START QUOTED PASSAGE
A method for counteracting tensile stress in an article is disclosed, including heating the article and applying compressive stress to the article along a compressive stress vector, the compressive stress vector including a compressive stress vector component opposite in direction to a tensile stress vector of a thermally-induced tensile stress of the article. The compressive stress is applied by thermally-induced autogenous pressure by a fixture contacting the article. A fixture for counteracting tensile stress is disclosed, including a first compression member and a second compression member, and a position lock connecting the first compression member to the second compression member and reversibly fixing the first compression member relative to the second compression member. The first compression member and the second compression member include compressive surfaces having mating conformations for surfaces of an article. The position lock includes a material composition.

Claims

exact text as granted — not AI-modified
What is claimed is: 
     
       1. A method for counteracting tensile stress in an article, comprising:
 contacting a first compression member of a fixture having a first compressive surface including a first mating conformation to a first surface of the article; 
 contacting a second compression member of the fixture having a second compressive surface including a second mating conformation to a second surface of the article; 
 reversibly locking a first position lock of the fixture connecting the first compression member to the second compression member, fixing the first compression member relative to the second compression member, the first position lock including a first material composition; 
 heating the article within a furnace; and 
 applying compressive stress to the article along a compressive stress vector, the compressive stress vector including a compressive stress vector component opposite in direction to a tensile stress vector of a thermally-induced tensile stress of the article, 
 wherein the compressive stress is applied by thermally-induced autogenous pressure applied by the fixture contacting the article, and 
 wherein the first material composition includes at least one of:
 a first phase transformation from body-centered cubic to face-centered cubic, the first material composition undergoing the first phase transformation during the heating, the first phase transformation contracting the first position lock and applying the compressive stress to the article; or 
 lower thermal expansion coefficient than the article, the first material composition expanding less than the article during the heating, applying the compressive stress to the article. 
 
 
     
     
       2. The method of  claim 1 , wherein the first material composition includes the first phase transformation from body-centered cubic to face-centered cubic, and
 the first material composition undergoes the first phase transformation during the heating, the first phase transformation contracting the first position lock and applying the compressive stress to the article. 
 
     
     
       3. The method of  claim 1 , wherein the thermally-induced tensile stress is generated by a feature including a thermally-induced decrease in ductility over a ductility dip range, and the first phase transformation occurs within the ductility dip range.
END QUOTED PASSAGE
WHAT YOU WILL DO:
According to the patent text on counteracting tensile stress, where is the article heated in claim 1? Please answer in a few words.
START DATA EXCERPTS
Relaxed structures: YCu3Ga2

One point defect at a time was put into YCu3Ga2: Cu vacancy (12-fold site); Cu vacancy (7-fold site). The perfect cell has 36 atoms. Its lattice was held, and the atoms relaxed.

YCu3Ga2 (P63/mmc), relaxed in r2SCAN+SOC:
{"group": "P6_3/mmc", "cell": {"a": 4.096, "c": 13.243}, "sites": [["Cu", "2a", 0, 0, 0], ["Cu", "4f", "1/3", "2/3", 0.0824], ["Ga", "4f", "1/3", "2/3", 0.6068], ["Y", "2b", 0, 0, 0.25]]}

A neutral Cu vacancy (12-fold site) in YCu3Ga2 (P63/mmc), 36-atom cell, relaxed in r2SCAN:
{"group": "P-31m", "cell": {"a": 7.095, "c": 13.245}, "sites": [["Cu", "1b", 0, 0, 0.5], ["Cu", "2c", "1/3", "2/3", 0], ["Cu", "2d", "1/3", "2/3", 0.5], ["Cu", "6k", 0, 0.3266, 0.0786], ["Cu", "6k", 0, 0.3341, 0.4167], ["Ga", "6k", 0, 0.3322, 0.6062], ["Ga", "6k", 0, 0.3391, 0.8921], ["Y", "2e", 0, 0, 0.2485], ["Y", "4h", "1/3", "2/3", 0.2502]]}

A neutral Cu vacancy (12-fold site) in YCu3Ga2 (P63/mmc), 36-atom cell, relaxed in PBEsol:
{"group": "P-31m", "cell": {"a": 7.069, "c": 13.053}, "sites": [["Cu", "1b", 0, 0, 0.5], ["Cu", "2c", "1/3", "2/3", 0], ["Cu", "2d", "1/3", "2/3", 0.5], ["Cu", "6k", 0, 0.3258, 0.0791], ["Cu", "6k", 0, 0.334, 0.4155], ["Ga", "6k", 0, 0.3322, 0.6076], ["Ga", "6k", 0, 0.3396, 0.8903], ["Y", "2e", 0, 0, 0.2484], ["Y", "4h", "1/3", "2/3", 0.2502]]}

A neutral Cu vacancy (12-fold site) in YCu3Ga2 (P63/mmc), 36-atom cell, relaxed in r2SCAN+SOC:
{"group": "P-31m", "cell": {"a": 7.094, "c": 13.243}, "sites": [["Cu", "1b", 0, 0, 0.5], ["Cu", "2c", "1/3", "2/3", 0], ["Cu", "2d", "1/3", "2/3", 0.5], ["Cu", "6k", 0, 0.3266, 0.0786], ["Cu", "6k", 0, 0.334, 0.4168], ["Ga", "6k", 0, 0.3322, 0.6063], ["Ga", "6k", 0, 0.3391, 0.8921], ["Y", "2e", 0, 0, 0.2485], ["Y", "4h", "1/3", "2/3", 0.2502]]}

A neutral Cu vacancy (7-fold site) in YCu3Ga2 (P63/mmc), 36-atom cell, relaxed in r2SCAN:
{"group": "P31m", "cell": {"a": 7.095, "c": 13.245}, "sites": [["Cu", "1a", 0, 0, 0.5818], ["Cu", "2b", "1/3", "2/3", 0.5833], ["Cu", "2b", "1/3", "2/3", 0.9184], ["Cu", "3c", 0, 0.3327, 0.4994], ["Cu", "3c", 0, 0.3346, 0.9989], ["Cu", "3c", 0, 0.6633, 0.085], ["Cu", "3c", 0, 0.6651, 0.4177], ["Ga", "1a", 0, 0, 0.083], ["Ga", "1a", 0, 0, 0.3934], ["Ga", "2b", "1/3", "2/3", 0.109], ["Ga", "2b", "1/3", "2/3", 0.392], ["Ga", "3c", 0, 0.671, 0.6069], ["Ga", "3c", 0, 0.6976, 0.8999], ["Y", "3c", 0, 0.325, 0.2476], ["Y", "3c", 0, 0.3495, 0.7513]]}

A neutral Cu vacancy (7-fold site) in YCu3Ga2 (P63/mmc), 36-atom cell, relaxed in PBEsol:
{"group": "P31m", "cell": {"a": 7.069, "c": 13.053}, "sites": [["Cu", "1a", 0, 0, 0.4141], ["Cu", "2b", "1/3", "2/3", 0.0827], ["Cu", "2b", "1/3", "2/3", 0.4171], ["Cu", "3c", 0, 0.336, 0.5837], ["Cu", "3c", 0, 0.3371, 0.9139], ["Cu", "3c", 0, 0.6648, 0.0005], ["Cu", "3c", 0, 0.6684, 0.5006], ["Ga", "1a", 0, 0, 0.6051], ["Ga", "1a", 0, 0, 0.9167], ["Ga", "2b", "1/3", "2/3", 0.6111], ["Ga", "2b", "1/3", "2/3", 0.8892], ["Ga", "3c", 0, 0.2989, 0.1014], ["Ga", "3c", 0, 0.3292, 0.392], ["Y", "3c", 0, 0.6491, 0.2487], ["Y", "3c", 0, 0.6779, 0.7525]]}

A neutral Cu vacancy (7-fold site) in YCu3Ga2 (P63/mmc), 36-atom cell, relaxed in r2SCAN+SOC:
{"group": "P31m", "cell": {"a": 7.094, "c": 13.243}, "sites": [["Cu", "1a", 0, 0, 0.4182], ["Cu", "2b", "1/3", "2/3", 0.0816], ["Cu", "2b", "1/3", "2/3", 0.4167], ["Cu", "3c", 0, 0.3349, 0.5823], ["Cu", "3c", 0, 0.3367, 0.915], ["Cu", "3c", 0, 0.6654, 0.0011], ["Cu", "3c", 0, 0.6673, 0.5006], ["Ga", "1a", 0, 0, 0.6065], ["Ga", "1a", 0, 0, 0.9171], ["Ga", "2b", "1/3", "2/3", 0.6081], ["Ga", "2b", "1/3", "2/3", 0.891], ["Ga", "3c", 0, 0.3024, 0.1001], ["Ga", "3c", 0, 0.329, 0.3931], ["Y", "3c", 0, 0.6505, 0.2487], ["Y", "3c", 0, 0.675, 0.7524]]}

Relaxed structures: NbRu2Al

Biaxial strain was applied to NbRu2Al in the (100) plane. Positive strain is tensile. The atoms and the rest of the lattice relaxed, so that the only stress is the imposed one.

NbRu2Al (P4/mmm), relaxed in r2SCAN (VASP):
{"group": "P4/mmm", "cell": {"a": 3.101, "c": 6.07}, "sites": [["Al", "1b", 0, 0, 0.5], ["Nb", "1a", 0, 0, 0], ["Ru", "2h", 0.5, 0.5, 0.2552]]}

NbRu2Al (P4/mmm), relaxed in AM05 (VASP):
{"group": "P4/mmm", "cell": {"a": 3.079, "c": 6.038}, "sites": [["Al", "1b", 0, 0, 0.5], ["Nb", "1a", 0, 0, 0], ["Ru", "2h", 0.5, 0.5, 0.2553]]}

NbRu2Al (P4/mmm), -0.5% biaxial strain in the (100) plane, relaxed in r2SCAN (VASP):
{"group": "Pmmm", "cell": {"a": 3.085, "b": 3.112, "c": 6.04}, "sites": [["Al", "1c", 0, 0, 0.5], ["Nb", "1a", 0, 0, 0], ["Ru", "2t", 0.5, 0.5, 0.2556]]}

NbRu2Al (P4/mmm), -0.5% biaxial strain in the (100) plane, relaxed in PBEsol (GPAW):
{"group": "Pmmm", "cell": {"a": 3.068, "b": 3.096, "c": 6.017}, "sites": [["Al", "1c", 0, 0, 0.5], ["Nb", "1a", 0, 0, 0], ["Ru", "2t", 0.5, 0.5, 0.2554]]}

NbRu2Al (P4/mmm), -0.5% biaxial strain in the (100) plane, relaxed in AM05 (VASP):
{"group": "Pmmm", "cell": {"a": 3.063, "b": 3.091, "c": 6.007}, "sites": [["Al", "1c", 0, 0, 0.5], ["Nb", "1a", 0, 0, 0], ["Ru", "2t", 0.5, 0.5, 0.2556]]}

NbRu2Al (P4/mmm), -1% biaxial strain in the (100) plane, relaxed in r2SCAN (VASP):
{"group": "Pmmm", "cell": {"a": 3.07, "b": 3.124, "c": 6.01}, "sites": [["Al", "1c", 0, 0, 0.5], ["Nb", "1a", 0, 0, 0], ["Ru", "2t", 0.5, 0.5, 0.2559]]}

NbRu2Al (P4/mmm), -1% biaxial strain in the (100) plane, relaxed in PBEsol (GPAW):
{"group": "Pmmm", "cell": {"a": 3.053, "b": 3.109, "c": 5.987}, "sites": [["Al", "1c", 0, 0, 0.5], ["Nb", "1a", 0, 0, 0], ["Ru", "2t", 0.5, 0.5, 0.2558]]}

NbRu2Al (P4/mmm), -1% biaxial strain in the (100) plane, relaxed in AM05 (VASP):
{"group": "Pmmm", "cell": {"a": 3.048, "b": 3.103, "c": 5.977}, "sites": [["Al", "1c", 0, 0, 0.5], ["Nb", "1a", 0, 0, 0], ["Ru", "2t", 0.5, 0.5, 0.256]]}

NbRu2Al (P4/mmm), -1.5% biaxial strain in the (100) plane, relaxed in r2SCAN (VASP):
{"group": "Pmmm", "cell": {"a": 3.054, "b": 3.136, "c": 5.98}, "sites": [["Al", "1c", 0, 0, 0.5], ["Nb", "1a", 0, 0, 0], ["Ru", "2t", 0.5, 0.5, 0.2562]]}

NbRu2Al (P4/mmm), -1.5% biaxial strain in the (100) plane, relaxed in PBEsol (GPAW):
{"group": "Pmmm", "cell": {"a": 3.038, "b": 3.122, "c": 5.957}, "sites": [["Al", "1c", 0, 0, 0.5], ["Nb", "1a", 0, 0, 0], ["Ru", "2t", 0.5, 0.5, 0.2561]]}

NbRu2Al (P4/mmm), -1.5% biaxial strain in the (100) plane, relaxed in AM05 (VASP):
{"group": "Pmmm", "cell": {"a": 3.033, "b": 3.116, "c": 5.947}, "sites": [["Al", "1c", 0, 0, 0.5], ["Nb", "1a", 0, 0, 0], ["Ru", "2t", 0.5, 0.5, 0.2563]]}

NbRu2Al (P4/mmm), -1.5% biaxial strain in the (100) plane, other dimensions held, relaxed in r2SCAN (VASP):
{"group": "Pmmm", "cell": {"a": 3.054, "b": 3.101, "c": 5.98}, "sites": [["Al", "1c", 0, 0, 0.5], ["Nb", "1a", 0, 0, 0], ["Ru", "2t", 0.5, 0.5, 0.2565]]}

NbRu2Al (P4/mmm), -1.5% biaxial strain in the (100) plane, other dimensions held, relaxed in PBEsol (GPAW):
{"group": "Pmmm", "cell": {"a": 3.038, "b": 3.084, "c": 5.957}, "sites": [["Al", "1c", 0, 0, 0.5], ["Nb", "1a", 0, 0, 0], ["Ru", "2t", 0.5, 0.5, 0.2564]]}

NbRu2Al (P4/mmm), -1.5% biaxial strain in the (100) plane, other dimensions held, relaxed in AM05 (VASP):
{"group": "Pmmm", "cell": {"a": 3.033, "b": 3.079, "c": 5.947}, "sites": [["Al", "1c", 0, 0, 0.5], ["Nb", "1a", 0, 0, 0], ["Ru", "2t", 0.5, 0.5, 0.2566]]}

Relaxed structures: In0.1875Ga0.8125As0.1875Sb0.8125/Al0.125Ga0.875Sb on In0.1875Ga0.8125Sb(001)

Each layer is strained to the substrate's lattice, and an alloy is one quasirandom cell.

Bulk In0.1875Ga0.8125As0.1875Sb0.8125, strained in its (001) plane (3 As, 13 Ga, 3 In and 13 Sb atoms), relaxed in r2SCAN+rVV10:
32
Lattice="8.7497 0 0 0 8.7497 0 0 0 12.0443" pbc="T T T"
In 0.006 0.112 0.622
Ga 0.018 4.264 0.633
Ga 4.368 0.038 0.741
Ga 4.358 4.335 0.756
Sb 2.166 4.342 2.234
Sb 6.589 4.259 2.152
Sb 2.234 0.025 2.347
Sb 6.513 0.131 2.261
In 6.545 6.538 3.734
Ga 6.629 2.237 3.839
Ga 2.205 6.509 3.776
Ga 2.117 2.241 3.865
As 8.728 2.306 5.221
Sb 4.392 2.218 5.318
Sb 0.068 6.458 5.3
Sb 4.311 6.536 5.406
In 0.006 0.117 6.709
Ga 4.362 0.04 6.836
Ga 8.674 4.271 6.791
Ga 4.469 4.334 6.902
Sb 2.177 4.325 8.272
As 6.587 4.333 8.261
Sb 2.23 0.038 8.383
Sb 6.513 0.015 8.361
Ga 6.556 6.423 9.689
Ga 6.62 2.304 9.773
Ga 2.204 6.519 9.763
Ga 2.111 2.227 9.856
As 8.74 2.298 11.16
Sb 8.739 6.459 11.192
Sb 4.366 2.216 11.26
Sb 4.393 6.529 11.294

A superlattice of the two layers (4 Al, 4 As, 39 Ga, 5 In and 44 Sb atoms), relaxed in r2SCAN:
96
Lattice="8.7497 0 0 0 8.7497 0 0 0 36.2269" pbc="T T T"
In 0.047 0.009 0.732
Ga 4.348 4.332 0.704
Ga 0.033 4.359 0.699
Ga 4.328 0.051 0.775
Sb 6.564 4.278 2.151
Sb 6.493 0.131 2.275
Sb 2.195 4.366 2.26
Sb 2.255 0.017 2.439
Ga 6.629 2.247 3.842
Ga 2.238 6.5 3.842
In 6.511 6.542 3.756
Ga 2.118 2.261 3.894
As 8.724 2.314 5.237
Sb 4.398 2.228 5.338
Sb 0.057 6.457 5.302
Sb 4.321 6.537 5.472
In 0.003 0.115 6.72
Ga 8.671 4.277 6.804
Ga 4.366 0.055 6.865
Ga 4.476 4.327 6.937
Sb 2.175 4.326 8.287
As 6.592 4.331 8.278
Sb 2.229 0.041 8.401
Sb 6.515 0.016 8.382
Ga 6.555 6.416 9.702
Ga 6.622 2.308 9.782
Ga 2.205 6.517 9.779
Ga 2.108 2.232 9.872
As 8.734 2.299 11.162
Sb 8.734 6.45 11.199
Sb 4.373 2.228 11.27
Sb 4.397 6.515 11.311
In 8.738 0.109 12.648
Ga 0.016 4.254 12.684
Ga 4.383 0.04 12.767
Ga 4.362 4.329 12.844
Sb 6.612 4.245 14.235
Sb 2.233 0.026 14.323
Sb 6.512 0.125 14.306
Sb 2.142 4.33 14.299
Ga 2.173 6.546 15.769
In 6.582 6.539 15.794
Ga 2.103 2.188 15.885
Ga 6.652 2.209 15.915
As 0.011 2.185 17.308
Sb 4.369 2.205 17.332
Sb 4.279 6.541 17.363
Sb 0.103 6.561 17.385
Al 0.02 0.128 18.743
Ga 4.348 0.011 18.821
Ga 0.026 4.259 18.753
Ga 4.347 4.36 18.859
Sb 2.173 0.042 20.327
Sb 6.571 0.008 20.272
Sb 2.163 4.336 20.341
Sb 6.584 4.365 20.281
Al 6.558 2.183 21.817
Ga 2.161 6.567 21.794
Ga 6.586 6.564 21.782
Ga 2.191 2.185 21.874
Sb 8.745 2.186 23.348
Sb 4.376 6.561 23.283
Sb 8.746 6.565 23.328
Sb 4.379 2.189 23.352
Ga 4.375 4.39 24.828
Ga 8.748 4.379 24.84
Ga 4.376 8.735 24.83
Ga 8.748 8.747 24.84
Sb 2.191 4.381 26.339
Sb 6.558 4.381 26.34
Sb 2.186 8.745 26.339
Sb 6.563 8.746 26.34
Ga 2.188 2.189 27.845
Ga 6.561 2.188 27.843
Ga 2.185 6.563 27.846
Ga 6.564 6.563 27.843
Sb 4.377 6.575 29.34
Sb 4.377 2.179 29.353
Sb 8.747 2.196 29.364
Sb 8.748 6.554 29.353
Ga 4.38 4.385 30.824
Ga 8.745 4.385 30.88
Ga 4.377 8.743 30.873
Al 8.744 8.74 30.877
Sb 2.217 4.393 32.346
Sb 6.532 4.387 32.371
Sb 2.197 8.734 32.384
Sb 6.55 8.735 32.403
Ga 2.209 2.204 33.832
Al 6.542 2.197 33.899
Ga 2.222 6.548 33.905
Ga 6.527 6.549 33.92
Sb 0.04 2.267 35.328
Sb 4.331 2.176 35.403
Sb 0.008 6.481 35.359
Sb 4.366 6.577 35.492

Relaxed structures: MoReS3Te

In MoReS3Te, one Te atom in 4 was replaced by Se or Sb. All runs used one cell of 24 atoms, in which the atoms and the lattice relaxed.

MoReS3Te (P3m1), relaxed in PBE+D3(BJ) (GPAW):
{"group": "P3m1", "cell": {"a": 3.172, "c": 12.675}, "sites": [["Mo", "1c", "2/3", "1/3", 0.757], ["Re", "1a", 0, 0, 0.2265], ["S", "1a", 0, 0, 0.6337], ["S", "1a", 0, 0, 0.8801], ["S", "1c", "2/3", "1/3", 0.11], ["Te", "1c", "2/3", "1/3", 0.3928]]}

Se substituting for Te in MoReS3Te (P3m1), 1 in 4, relaxed in PBE+D3(BJ) (GPAW):
{"group": "P3m1", "cell": {"a": 6.327, "c": 12.682}, "sites": [["Mo", "1a", 0, 0, 0.758], ["Mo", "3d", 0.0008, 0.5004, 0.7574], ["Re", "1c", "2/3", "1/3", 0.2257], ["Re", "3d", 0.1819, 0.3638, 0.2302], ["S", "1a", 0, 0, 0.1208], ["S", "1c", "2/3", "1/3", 0.6349], ["S", "1c", "2/3", "1/3", 0.8805], ["S", "3d", 0.166, 0.3321, 0.634], ["S", "3d", 0.1668, 0.3335, 0.881], ["S", "3d", 0.5021, 0.0042, 0.1069], ["Se", "1a", 0, 0, 0.3568], ["Te", "3d", 0.501, 0.002, 0.3984]]}

Sb substituting for Te in MoReS3Te (P3m1), 1 in 4, relaxed in PBE+D3(BJ) (GPAW):
{"group": "P3m1", "cell": {"a": 6.368, "c": 12.589}, "sites": [["Mo", "1a", 0, 0, 0.7565], ["Mo", "3d", 0.0006, 0.5003, 0.7563], ["Re", "1c", "2/3", "1/3", 0.2271], ["Re", "3d", 0.1793, 0.3587, 0.2286], ["S", "1a", 0, 0, 0.1219], ["S", "1c", "2/3", "1/3", 0.6328], ["S", "1c", "2/3", "1/3", 0.8796], ["S", "3d", 0.1664, 0.3328, 0.6325], ["S", "3d", 0.1666, 0.3332, 0.88], ["S", "3d", 0.5025, 0.0049, 0.1072], ["Sb", "1a", 0, 0, 0.3852], ["Te", "3d", 0.5001, 0.0002, 0.3945]]}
END DATA EXCERPTS
EXERCISE RESPONSE:
Within a furnace.